John Brunsdon (1933- 2014) was born in Cheltenham, Gloucester, in 1933. He went to Cheltenham Grammar School where his Art Master was George Ryland, and afterwards to Cheltenham College of Art.
In a 1995 film of Brunsdon about his career and work, he says that stumbled into print making after choosing to specialise in graphic Art at college, and that in that department was a printing press. From that moment, Brunsdon was hooked. He worked for several years as a print technician at the Digswell Arts Trust, Hertfordshire. This gave him huge experience of the process of printing and also the chance to print the work of other artists. He was appreciative of the works of his contemporaries, particularly Julian Trevelyan – who was head of the etching department at the Royal College of Art in 1955. Other tutors at the time included Alistair Grant and Edward Bawden.
Brunsdon enjoyed exploring the majestic quality of the landscape and man’s influence on it, how he ‘scratches a living on it’. He has produced some stunning Welsh landscapes, where he went on holiday with his family in the mid 60’s. By this time he was an established teacher with a printing department in his own right, and is exhibiting widely.
Throughout the 70’s and 80’s Brundon travels more widely around the U.K., which is reflected in his work. Cumbria, Dorset, Suffolk and Norfolk when he moves to Suffolk in the late 1970’s creating the challenges of working with flat landscapes. In 1989 he went on a working holiday to Lyme Regis, where ‘The Cobb’ is situated.

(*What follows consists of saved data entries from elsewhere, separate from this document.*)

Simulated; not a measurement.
{"formula": "CoRh2", "space_group": "P4/nmm", "property": "electric field gradients and quadrupole couplings", "method": {"name": "r²SCAN", "program": "dft", "known_error": "In our tests on 74 crystals, none a known magnet or with a U, 83 quadrupole couplings lay typically 10% from the measured ones, but small ones can be far off, and in four salts with nearly degenerate d orbitals Fe's Mössbauer splittings were mostly 1.6 to 3 times too large."}, "notes": ["The gradients are for atoms at rest. Vzz is the tensor's principal value of largest size. A coupling is the size of eQVzz/h, for the isotope's tabulated quadrupole moment Q (Stone, IAEA, INDC(NDS)-0833, 2021). A site's number counts its element's sites in the structure's order.", "The gradients are those of the magnetic state, whose order, uneven filling of the orbitals or slight distortion can give a site a gradient or an asymmetry that the structure's symmetry forbids. Where it makes a site's atoms differ, the largest is given. An NQR line leaves out the hyperfine field of that order, which would split it.", "The remaining notes are on the crystal's structure and ground state.", "r²SCAN puts the magnetic metals Cr, Fe and Co too low in energy beside many of their compounds, so one that has been made can seem unstable, most of all where that element is among its competing phases.", "r²SCAN can give a metal moments that are too large, or that the real one lacks, and can choose the wrong order."], "caution": "Some of these results are doubtful; see the notes after them.", "values": {"sites": {"Co": {"Vzz_1e21_V_per_m2": 1.66, "asymmetry": 0.0, "Vzz_axis": "along c", "isotope": "59Co", "quadrupole_coupling_size_MHz": 16.8, "highest_NQR_line_MHz": 3.61}, "Rh1": {"Vzz_1e21_V_per_m2": -0.42, "asymmetry": 0.0}, "Rh2": {"Vzz_1e21_V_per_m2": 0.72, "asymmetry": 0.0}}}, "structure": {"origin_choice": 2, "cell": {"a": 2.692, "c": 10.671}, "sites": [["Co", "2c", 0.25, 0.25, 0.0686], ["Rh", "2c", 0.25, 0.25, 0.4123], ["Rh", "2c", 0.25, 0.25, 0.7678]], "relaxed_in": "r²SCAN", "starting_structure": "a calculated one from the Alexandria database"}, "ground_state": {"method": "r²SCAN", "program": "dft", "energy_above_hull_meV_per_atom": 43, "magnetic_order": "ferromagnetic", "kind_of_order_is_decided_in_this_method": false}, "notes_on_the_results": {"notes": ["By Löwdin's projections, Co's d orbitals hold 7.66 electrons, and dxy + dx²−y² − (dxz + dyz)/2 − dz² is +0.05, with z along the axis of Vzz. These counts move charge from anions to cations, so they compare only between sites with like neighbours, and to about 0.03 electron. A positive imbalance makes Vzz more positive, but uneven p orbitals, which aren't counted, often outweigh it.", "At Rh1 and Rh2, a coarser mesh of k-points may change the gradient by up to a quarter, or by 0.04 × 10²¹ V/m² where it is small.", "The remaining notes are on the crystal's structure and ground state.", "The magnetic order is undecided, since the lowest states are too close to rank with confidence."]}, "run_times": {"this_property": ["r²SCAN single point with electric field gradients, 2 runs (6 atoms, spin-polarised): 29 s (2,312 k-points) and 52 s (5,120 k-points) on 16 vCPUs (Intel Xeon).", "r²SCAN single point (6 atoms, 1,296 k-points, spin-polarised): 86 s on 4 vCPUs (Intel Xeon).", "Together these used 27 vCPU-minutes."]}}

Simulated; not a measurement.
{"formula": "NiP2TeO8", "space_group": "P2_1/m", "property": "effective masses", "method": {"name": "r²SCAN+U without spin–orbit coupling or phonons, as the bare bands' conductivity masses, averaged over each edge's carriers at 300 K", "program": "The DFT code and BoltzTraP2 26.3.1"}, "notes": ["A carrier's mass is the harmonic mean over directions.", "The distance to the next band is the least at one k-point, among the states within 0.1 eV of the edge.", "The masses are averaged over magnetic domains.", "The moments are held in their order, which a real crystal may have lost at 300 K. Another order, even of nearly the same energy, can halve or double a heavy mass.", "Values are capped at 50 mₑ. A heavier mass is only rough, and the interpolation's noise can make it far too light.", "These masses can depend strongly on the U, and with the same U two codes differed by a quarter in one of our tests. Real carriers in such a crystal may hop as small polarons, which are left out.", "The remaining notes are on the crystal's structure and ground state.", "In our tests on oxides of divalent Mn or Ni, the gap in r²SCAN with a U was mostly too narrow, by up to 1.8 eV.", "r²SCAN+U can choose the wrong magnetic order, or give one to a crystal that really has none."], "caution": "Some of these results are doubtful; see the notes after them.", "values": {"electron_mass_mₑ": 40, "electron_masses_by_direction_mₑ": {"along b": 16, "normal to the bc plane": "over 50", "along c": "over 50"}, "electron_density_of_states_mass_mₑ": 22, "effective_density_of_conduction_states_at_300_K_per_cm3": 2.6e+21, "distance_to_the_next_conduction_band_of_its_spin_eV": 0.0, "hole_mass_mₑ": 6.8, "hole_masses_by_direction_mₑ": {"at 8° from [101]": 3.6, "along b": 8.7, "at 26° from a": 20}, "hole_density_of_states_mass_mₑ": 9.7, "effective_density_of_valence_states_at_300_K_per_cm3": 7.6e+20, "distance_to_the_next_valence_band_of_its_spin_eV": 0.0}, "structure": {"cell": {"a": 4.78, "b": 6.36, "c": 9.7, "beta": 99.82}, "sites": [["Ni", "2e", 0.155, 0.25, 0.2175], ["P", "2e", 0.7419, 0.25, 0.4068], ["P", "2e", 0.8329, 0.25, 0.8921], ["Te", "2e", 0.2864, 0.25, 0.6808], ["O", "2e", 0.1446, 0.25, 0.8519], ["O", "2e", 0.4232, 0.25, 0.3981], ["O", "2e", 0.8715, 0.25, 0.5628], ["O", "2e", 0.8782, 0.25, 0.0478], ["O", "4f", 0.1449, 0.5661, 0.6731], ["O", "4f", 0.3308, 0.5575, 0.1779]], "relaxed_in": "r²SCAN+U (U = 2.4 eV on Ni)", "starting_structure": "a calculated one from the Materials Project"}, "ground_state": {"method": "r²SCAN+U", "program": "dft", "energy_above_hull_meV_per_atom": 48, "magnetic_order": "antiferromagnetic"}, "notes_on_the_results": {"notes": ["Electrons: 16.2 mₑ along b, 110 normal to the bc plane and 280 along c, with a harmonic mean of 40.5. Their density-of-states mass, with all bands and valleys, is 21.8 mₑ. At the edge's own wavevector, the next band of its spin lies 0.02 eV higher. Among the states within 0.1 eV of the edge, that vertical distance falls to zero.", "The magnetic cell is twice as large as the crystal's primitive cell. That folds the bands, so the next band can be the same one, brought from another wavevector.", "The remaining notes are on the crystal's structure and ground state.", "The crystal's relaxation moved far from the starting structure."], "on_the_method": {"known_error": "We have no test on magnets or on bands as narrow as its electrons' and holes', whose masses depend strongly on the functional and the U, and whose real carriers often hop as small polarons."}}, "run_times": {"this_property": ["r²SCAN+U single point with band energies, 10 runs (48 atoms, 72 k-points, spin-polarised): from 68 s (bands at 2 k-points) to 3.9 min (bands at 160 k-points) on 16 vCPUs (AMD EPYC), summing to 27 min.", "BoltzTraP2, band interpolation and Boltzmann transport (48 atoms, 28 bands, 566 irreducible k-points): 18 s on 4 vCPUs (AMD EPYC).", "Together these used 7.2 vCPU-hours."]}}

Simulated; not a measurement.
{"formula": "Ba3CaGa3", "space_group": "P6_3/mmc", "property": "Bader charges", "method": {"name": "r²SCAN, with Bader's analysis of the density", "program": "our DFT code", "known_error": "In our tests on over 100 crystals, our DFT code's and VASP's mean charges of an element differed by 0.01 e in the median, and by about 0.3 e at most, in perchlorates, where our DFT code's match a calculation with all the electrons."}, "notes": ["Sites are numbered by element in the order of the structure's list, and are given only where an element's atoms differ by 0.05 e or more.", "A Bader charge is not an oxidation state: in a salt it's usually smaller, and in an alloy it also counts how the atoms share the space.", "Our own script averages the atoms' charges, and gives any maximum of the density on a bond between two like atoms of a non-metal or metalloid to those atoms.", "Electrons between the atoms, as in an electride, count as an atom's unless the density has a maximum there."], "structure": {"cell": {"a": 5.784, "c": 16.352}, "sites": [["Ba", "2b", 0, 0, 0.25], ["Ba", "4f", "1/3", "2/3", 0.611], ["Ca", "2a", 0, 0, 0], ["Ga", "2c", "1/3", "2/3", 0.25], ["Ga", "4f", "1/3", "2/3", 0.0978]], "relaxed_in": "r²SCAN", "starting_structure": "a calculated one from the Alexandria database"}, "values": {"mean_charges_e": {"Ba": 0.98, "Ca": 1.11, "Ga": -1.35}, "charges_of_unlike_sites_e": {"Ga1": -1.12, "Ga2": -1.47}, "mean_basin_volumes_Å3": {"Ba": 32.6, "Ca": 21.6, "Ga": 39.2}}, "ground_state": {"method": "r²SCAN", "program": "our DFT code", "energy_above_hull_meV_per_atom": 34, "magnetic_order": "none"}, "run_times": {"this_property": ["Our DFT code, r²SCAN single point with Bader charges (14 atoms, 243 k-points): 20 s on 4 vCPUs (AMD EPYC)."]}}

In the late 80’s and early 90’s he made studies of some of the iconic British heritage sites, including churches and country houses. My mum bought one of his prints of Ely Cathedral on holiday there when I was much younger. It is still on her wall now, and still catches my attention as I go by, with his signature skeleton trees. His work is much loved and collected. It is in the collections of the Tate, the Arts Council, the Government art collection, the V&A, MOMA (NY) and many private collections.